Movies: The Lady and the Highwayman

The Lady and the Highwayman (1989)

The plot (from IMDb.com): The young lady Panthea Vyne (Lysette Anthony) falls in love with the handsome highwayman (Hugh Grant) who saves her from her brutal husband. He kills him in a fair duel. Later on when Charles the 2nd (Michael York) is reinstated as King of England she attends the royal court. But here she becomes the enemy of the king's former mistress (Emma Samms) and the plot against her thickens.
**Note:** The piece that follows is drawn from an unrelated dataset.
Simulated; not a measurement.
{"formula": "C30H24MnN4O8", "space_group": "P-1", "property": "relaxed structure and formation energy", "method": {"name": "r²SCAN+rVV10", "program": "dft", "known_error": "On molecular and organic crystals with hydrogen in our tests, none with a Hubbard U, it put 14 formation energies 0.1 eV per atom below their measured enthalpies, and made volumes 5% too small, on average. Its competing phases and elements may have used one too. Put on one zero, their energies agreed within 0.13 meV per atom in nine of ten, but about one magnetic run in fifty ended in another state."}, "notes": ["The hull is built from a list of measured and predicted phases of these elements, in the same method. Most of those were relaxed by a learned potential and then loosely by DFT, which in a few left the potential's cell as it was.", "In our tests the cohesive energies of 22 transition metals missed by 0.4 eV per atom on average, and a compound carries its elements' errors in proportion.", "The formation energy leaves out zero-point energy, which matters with so much hydrogen, and in our tests those of compounds rich in N–H bonds lay 0.06 to 0.19 eV per atom below their measured enthalpies.", "An organic compound can lie far above the hull and still keep, since its bonds change only over high barriers.", "The groups are judged by their atoms' distances, and leave out bonds to metals.", "A label such as N1 counts that element's sites, in the structure's order.", "The formation energy is relative to N₂ molecules, H₂ molecules, antiferromagnetic δ-Mn (lower in r²SCAN+rVV10 than its usual form), graphite and O₂ molecules.", "Our list of phases has no other structure of this formula, so none was compared.", "Without a U, the gap in r²SCAN+rVV10 of a compound with moments on an open d shell can be several times too narrow.", "r²SCAN+rVV10 can choose the wrong magnetic order, or give one to a crystal that really has none."], "caution": "Some of these results are doubtful; see the notes after them.", "values": {"formation_energy_eV_per_atom": -0.306, "energy_above_hull_meV_per_atom": 171, "cohesive_energy_eV_per_atom": 5.27, "band_gap_eV": 0.94, "gap_is_direct": false, "least_direct_gap_eV": 1.01, "density_g_per_cm3": 1.61, "volume_Å3_per_atom": 9.61, "magnetic_order": "ferromagnetic", "kind_of_order_is_decided_in_this_method": false, "net_moment_μB_per_formula_unit": 5.0, "covalent_groups_of_non_metals_per_formula_unit": {"C10H8N2": 1, "C10H6NO3": 2, "H2O": 2}, "dimensions_of_bonding": 1, "is_polar": false, "nearest_neighbours_Å": {"H–O": 0.99, "N–H": 1.03, "H–C": 1.08, "C–O": 1.25, "N–C": 1.34, "C–C": 1.36, "Mn–O": 2.15}, "neighbours": {"N1": "2 C at 1.34 Å (118° apart) and 1 Mn at 2.23 Å", "N2": "1 H at 1.03 Å and 2 C at 1.36 and 1.37 Å (C–N–C 125°)", "H1, H3, H5, H6, H7, H8, H10, H11 and H12": "1 C at 1.08 to 1.09 Å", "H2": "1 N at 1.03 Å, facing 1 O at 1.88 Å (N–H···O 158°)", "H4 and H9": "1 O at 0.99 Å, facing 1 O at 1.68 to 1.69 Å (O–H···O 166 to 169°)", "Mn": "4 O (2 at 2.15 and 2 at 2.22 Å) and 2 N at 2.23 Å [MnO₄N₂ octahedron, angles 86 to 94°]", "C1, C11 and C15": "3 C at 1.36 to 1.51 Å", "C2 and C5": "1 H at 1.08 Å, 1 N at 1.34 Å and 1 C at 1.38 Å (N–C–C 123°)", "C3, C4, C6, C7, C10, C12 and C14": "1 H at 1.08 to 1.09 Å and 2 C at 1.36 to 1.43 Å (C–C–C 119 to 121°)", "C8": "1 O at 1.26 Å, 1 N at 1.36 Å and 1 C at 1.43 Å", "C9": "1 N at 1.37 Å and 2 C at 1.40 and 1.41 Å", "C13": "2 O at 1.25 and 1.26 Å (127° apart) and 1 C at 1.51 Å", "O1": "2 H at 0.99 Å (106° apart) and 1 Mn at 2.22 Å", "O2 and O4": "1 C at 1.25 to 1.26 Å", "O3": "1 C at 1.26 Å and 1 Mn at 2.15 Å (C–O–Mn 130°)"}, "lowest_mixture_of_other_formulas": [{"formula": "C", "share_of_atoms": 0.444}, {"formula": "NH3·H2O", "space_group": "Pbca", "share_of_atoms": 0.366, "formation_energy_eV_per_atom": -0.675}, {"formula": "H2O", "space_group": "R-3", "share_of_atoms": 0.067, "formation_energy_eV_per_atom": -1.067, "structure_is_from": "the Materials Project"}, {"formula": "(NH4)2CO3·H2O", "space_group": "Pnma", "share_of_atoms": 0.063, "formation_energy_eV_per_atom": -0.855, "structure_is_from": "OQMD"}, {"formula": "MnO(OH)", "space_group": "P2_1/c", "share_of_atoms": 0.06, "formation_energy_eV_per_atom": -1.754, "structure_is_from": "the Materials Project"}], "energy_above_that_mixture_meV_per_atom": 171}, "structure": {"cell": {"a": 8.346, "b": 9.585, "c": 9.482, "alpha": 105.57, "beta": 103.68, "gamma": 109.32}, "sites": [["N", "2i", 0.0108, 0.816, 0.8056], ["N", "2i", 0.1848, 0.9235, 0.4687], ["H", "2i", 0.0654, 0.7341, 0.1712], ["H", "2i", 0.0669, 0.9209, 0.4016], ["H", "2i", 0.1683, 0.158, 0.3652], ["H", "2i", 0.1866, 0.1765, 0.8526], ["H", "2i", 0.1869, 0.3747, 0.5834], ["H", "2i", 0.1963, 0.5548, 0.7538], ["H", "2i", 0.192, 0.7727, 0.9575], ["H", "2i", 0.1742, 0.5304, 0.0667], ["H", "2i", 0.2851, 0.237, 0.0362], ["H", "2i", 0.412, 0.493, 0.2445], ["H", "2i", 0.4474, 0.085, 0.8487], ["H", "2i", 0.4602, 0.3438, 0.4723], ["Mn", "1a", 0, 0, 0], ["C", "2i", 0.0019, 0.5654, 0.5636], ["C", "2i", 0.0916, 0.2266, 0.3438], ["C", "2i", 0.101, 0.3495, 0.4663], ["C", "2i", 0.1093, 0.6113, 0.7198], ["C", "2i", 0.1094, 0.735, 0.8355], ["C", "2i", 0.1701, 0.7172, 0.248], ["C", "2i", 0.2322, 0.6051, 0.1906], ["C", "2i", 0.2491, 0.0207, 0.6229], ["C", "2i", 0.2453, 0.8121, 0.4082], ["C", "2i", 0.3671, 0.5835, 0.2907], ["C", "2i", 0.382, 0.7928, 0.511], ["C", "2i", 0.3935, 0.0066, 0.7263], ["C", "2i", 0.4055, 0.1272, 0.2118], ["C", "2i", 0.4395, 0.6755, 0.4488], ["C", "2i", 0.454, 0.8941, 0.6736], ["O", "2i", 0.167, 0.204, 0.9533], ["O", "2i", 0.1783, 0.1139, 0.6663], ["O", "2i", 0.2459, 0.0177, 0.1559], ["O", "2i", 0.4584, 0.2503, 0.1819]], "relaxed_in": "r²SCAN+rVV10", "before_relaxation": {"source": "a measured one from the Crystallography Open Database", "space_group": "P-1", "cell": {"a": 8.471, "b": 9.733, "c": 9.815, "alpha": 107.07, "beta": 104.86, "gamma": 107.85}, "sites": [["N", "2i", 0.0113, 0.8138, 0.8055], ["N", "2i", 0.1864, 0.9249, 0.4765], ["H", "2i", 0.0862, 0.7339, 0.192], ["H", "2i", 0.0956, 0.9231, 0.4211], ["H", "2i", 0.1562, 0.1718, 0.3628], ["H", "2i", 0.1698, 0.1734, 0.8676], ["H", "2i", 0.1709, 0.3735, 0.5631], ["H", "2i", 0.1804, 0.5589, 0.7413], ["H", "2i", 0.1811, 0.76, 0.9327], ["H", "2i", 0.1893, 0.5486, 0.097], ["H", "2i", 0.2582, 0.2255, 0.0295], ["H", "2i", 0.4078, 0.5116, 0.2603], ["H", "2i", 0.4455, 0.0762, 0.8333], ["H", "2i", 0.4717, 0.3353, 0.4791], ["Mn", "1a", 0, 0, 0], ["C", "2i", 0.0028, 0.5655, 0.5636], ["C", "2i", 0.0887, 0.2278, 0.3414], ["C", "2i", 0.0977, 0.3489, 0.463], ["C", "2i", 0.1091, 0.611, 0.7166], ["C", "2i", 0.1091, 0.7326, 0.8314], ["C", "2i", 0.1753, 0.721, 0.2584], ["C", "2i", 0.2367, 0.6101, 0.2023], ["C", "2i", 0.2482, 0.0214, 0.6279], ["C", "2i", 0.2484, 0.8144, 0.4168], ["C", "2i", 0.3684, 0.5881, 0.3], ["C", "2i", 0.3829, 0.7961, 0.5173], ["C", "2i", 0.3931, 0.0078, 0.7296], ["C", "2i", 0.403, 0.1218, 0.2084], ["C", "2i", 0.4404, 0.6799, 0.4556], ["C", "2i", 0.4549, 0.8983, 0.6787], ["O", "2i", 0.1609, 0.1973, 0.9554], ["O", "2i", 0.1771, 0.1122, 0.6714], ["O", "2i", 0.2457, 0.0184, 0.1563], ["O", "2i", 0.4527, 0.239, 0.1794]]}}, "measured": ["Measured at 298 K: a = 8.471 Å, b = 9.733 Å, c = 9.815 Å, α = 107.07°, β = 104.86° and γ = 107.85° (Qin et al., CrystEngComm, 2012; COD 7214725). The relaxed volume is 5.4% smaller. In the measured cell, the relaxed fractional coordinates put every atom but H within 0.11 Å of its measured place, and every H within 0.27 Å. A measured place of H is often rough, above all where it was found with X-rays, which hardly see H and put it too near the atom that it is bonded to."], "notes_on_the_results": {"notes": ["DFT reaches this structure both by itself and after a learned potential has taken the relaxation's first steps. No distortion of lower symmetry was looked for, except any that an order of spins or orbitals brings, so the crystal may be unstable against one.", "Another state ties with parallel spins, which are shown by convention.", "Its volume ends 5% smaller than in the measured structure from which it began. The calculation leaves out thermal and zero-point expansion.", "The strongest bonds, judged by their lengths, form chains, and the shortest contact between those is H–O at 1.68 Å. Between atoms other than H it is O–O at 2.66 Å.", "The magnetic order is undecided, since the lowest states are too close to rank with confidence. The spins lie 8.3 Å or more apart and hardly couple, so they would be paramagnetic at all but the lowest temperatures.", "The band gap runs from the top of the valence bands at the zone-boundary point k = (0.5, 0, −0.5) in the majority spin to the bottom of the conduction bands at the zone-boundary point k = (0.5, 0, −0.5) in the other. The least direct gap within one spin lies at the zone-boundary point k = (0.5, 0, 0). Here k is in the reciprocal axes of the conventional cell."]}, "run_times": {"relaxation_and_ground_state": ["The learned potential PET-OMat, first guess at the structure, which DFT may not use (67 atoms): 89 s on 4 vCPUs (AMD EPYC).", "r²SCAN+rVV10 single point, 18 runs (spin-polarised): from 18 s (67 atoms, 18 k-points) to 1.9 min (67 atoms, 96 k-points) on 16 vCPUs (AMD EPYC), summing to 14 min.", "r²SCAN+rVV10 relaxation, 6 runs (spin-polarised): from 20 s (67 atoms, 18 k-points, 2 steps) to 2.4 min (67 atoms, 36 k-points, 14 steps) on 16 vCPUs (AMD EPYC), summing to 7.4 min.", "r²SCAN+rVV10 single point with band energies, 2 runs (67 atoms, 80 k-points, spin-polarised): 1.9 min (bands at 98 k-points) and 2.5 min (bands at 158 k-points) on 16 vCPUs (AMD EPYC).", "Together these used 6.9 vCPU-hours."]}}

This was a made for TV movie back in 1989, and has all of the ingredients of a great swashbuckling romance: star power in the persons of Oliver Reed and Michael York, a dashing young hero played by Hugh Grant, Emma Samms as the beautiful and scheming villainess, and a story filled with lively sword fights and suspenseful pursuits.
All the ingredients are there. Unfortunately, the whole is far less than the sum of the parts. Hugh Grant (in a pre-Four Weddings role) is uncharacteristically stoic and emotionless. His masked hero is more Batman than Zorro, and it is really a waste of the young actor's natural wit and charisma. The script also makes this "clever" hero just a bit on the daft side. Emma Samms is more whining than scheming. Michael York is good, but sadly underused. Oliver Reed chews scenery as the Highwayman's Sheriff of Nottingham-like nemesis, but is not enough to save the silly plot. Lysette Anthony is beautiful, talented, and very watchable, but is hampered by the stupidity of her character.
The swordfights are very good, as is much of the action, but it pales next to The Princess Bride, which was in theatres two years earlier.
Oh, and did I mention that the story is stupid?
This should have been a hit but is a terrible miss instead.